Testifying with Air Force Secretary Michael B. Donley, Gen. Mark A. Welsh III told the House Armed Services Committee his service’s portion of DOD’s fiscal 2014 budget proposal will support what he believes will be a continuing demand for American air power.
“America's foreign policy choices reflect the conscious reliance on its Air Force to help realize success,” Welsh said. This, he said, currently involves managing the airlift requirements for a responsible drawdown in Afghanistan, addressing increasingly vocal international actors in the Asia-Pacific region, and satisfying the growing national reliance on space-based capabilities, he said.
The general said these choices are also bounded by shifting fiscal realities that will force the entire Defense Department to focus on capabilities and missions that are essential in the future.

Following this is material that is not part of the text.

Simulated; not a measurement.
{"formula": "BaSrAs", "space_group": "P2_1/m", "property": "relaxed structure and formation energy", "method": {"name": "r²SCAN+rVV10", "program": "dft", "known_error": "On layered crystals in our tests, it missed measured formation enthalpies by 0.08 eV per atom and volumes by 1.9% on average. Its competing phases and elements may have used any of our builds. Put on one zero, their energies agreed within 0.13 meV per atom in nine of ten, but about one magnetic run in fifty ended in another state."}, "notes": ["A learned potential took the relaxation's first steps, and DFT finished it. No distortion of lower symmetry was looked for, except any that an order of spins or orbitals brings, so the crystal may be unstable against one.", "The hull is built from a list of measured and predicted phases of these elements, in the same method. Most of those were relaxed by a learned potential and then loosely by DFT, which in a few left the potential's cell as it was.", "The states at the Fermi level are averaged over about 0.1 eV.", "The formation energy is relative to bcc Ba, fcc Sr (ferromagnetic in r²SCAN+rVV10, unlike the real metal; the moments lower that metal by about 8 meV per Sr atom) and grey As.", "Our list of phases has no other structure of this formula, so none was compared."], "caution": "Some of these results are doubtful; see the notes after them.", "structure": {"cell": {"a": 7.79, "b": 4.634, "c": 8.043, "beta": 92.78}, "sites": [["Ba", "2e", 0.2225, 0.25, 0.097], ["Sr", "2e", 0.7951, 0.25, 0.4107], ["As", "2e", 0.0056, 0.25, 0.7461]], "relaxed_in": "r²SCAN+rVV10", "before_relaxation": {"source": "a calculated one from the Alexandria database", "space_group": "P2_1/m", "cell": {"a": 7.836, "b": 4.662, "c": 8.082, "beta": 91.7}, "sites": [["Ba", "2e", 0.2228, 0.25, 0.0947], ["Sr", "2e", 0.7935, 0.25, 0.415], ["As", "2e", 0.0064, 0.25, 0.7461]]}}, "values": {"formation_energy_eV_per_atom": -1.058, "energy_above_hull_meV_per_atom": 92, "cohesive_energy_eV_per_atom": 3.47, "band_gap_eV": 0.0, "states_at_fermi_level_per_eV_per_atom": 0.32, "unenhanced_sommerfeld_coefficient_mJ_per_K2_per_mol_of_atoms": 0.76, "density_g_per_cm3": 3.43, "volume_Å3_per_atom": 48.33, "magnetic_order": "ferromagnetic", "kind_of_order_is_decided_in_this_method": false, "net_moment_μB_per_formula_unit": 0.13, "dimensions_of_bonding": 2, "is_polar": false, "nearest_neighbours_Å": {"Sr–As": 3.09, "Ba–As": 3.21}, "neighbours": {"Ba": "3 As (2 at 3.21 and 1 at 3.22 Å) [BaAs₃, with angles of 92 and 94°]", "Sr": "3 As at 3.09 Å [SrAs₃, with angles of 96 and 97°]", "As": "3 Sr at 3.09 Å and 3 Ba (2 at 3.21 and 1 at 3.22 Å) [AsSr₃Ba₃ octahedron, angles 84 to 97°]"}, "lowest_mixture_of_other_formulas": [{"formula": "Sr5As3", "space_group": "P6_3/mcm", "share_of_atoms": 0.51, "formation_energy_eV_per_atom": -1.293, "structure_is_from": "the Materials Project"}, {"formula": "Ba5As3", "space_group": "P6_3/mcm", "share_of_atoms": 0.379, "formation_energy_eV_per_atom": -1.288, "structure_is_from": "the Materials Project"}, {"formula": "Ba13Sr2", "space_group": "P-1", "share_of_atoms": 0.111, "formation_energy_eV_per_atom": -0.021, "structure_is_from": "Alexandria"}], "energy_above_that_mixture_meV_per_atom": 92}, "notes_on_the_results": {"notes": ["In a separate calculation of its elastic constants at 0 K, a strain lowered the structure's energy, so it came out mechanically unstable. These values are for it undistorted.", "Through its 3 As, Ba shares edges with 2 Ba and 1 Sr, and corners with 2 Ba (Ba–As–Ba 92°) and 7 Sr. Through its 3 As, Sr shares edges with 1 Ba and 2 Sr, and corners with 7 Ba and 2 Sr (Sr–As–Sr 97°).", "The strongest bonds, judged by their lengths, form layers, and the shortest contact between those is Ba–Sr at 5.02 Å.", "The magnetic order is undecided, since no order with opposed spins was tried. DFT often gives a metal weak moments that the real one lacks, so this one's may not be real."]}, "run_times": {"relaxation_and_ground_state": ["The learned potential PET-MAD, first guess at the structure, which DFT may not use (6 atoms): 14 s on 4 vCPUs (AMD EPYC).", "r²SCAN+rVV10 single point, 2 runs (6 atoms): 15 s (120 k-points, light settings) and 16 s (36 k-points, spin-polarised) on 4 vCPUs (AMD EPYC).", "r²SCAN+rVV10 single point, 2 runs (6 atoms, 120 k-points, spin-polarised, light settings): 8 to 11 s each on 16 vCPUs (AMD EPYC).", "r²SCAN+rVV10 relaxation, 4 runs (6 atoms): from 15 s (128 k-points, 6 steps) to 42 s (144 k-points, spin-polarised, 7 steps) on 16 vCPUs (AMD EPYC), summing to 97 s.", "r²SCAN+rVV10 single point with band energies (6 atoms, 320 k-points, bands at 224 k-points, spin-polarised): 40 s on 16 vCPUs (AMD EPYC).", "Together these used 45 vCPU-minutes."]}}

“As an indispensable part of that joint force, the Air Force intends to continue operating in air, space and cyber, and to prioritize those core missions that have existed since our birth as a separate service in 1947,” Welsh said.
“America’s airmen perform these missions exceptionally well,” he added. “And in doing so, they do provide global vigilance, global reach and global power for America.”
Welsh said the fiscal 2014 budget request does not fully account for necessary recovery actions from the current budgetary turbulence, and it doesn’t fully incorporate the potential cuts for sequestration in 2014 and beyond.
The proposed budget, however, does prioritize efforts to reverse the Air Force’s declining readiness trend, he said, noting that low states of readiness negate many of the strategic advantages of air power.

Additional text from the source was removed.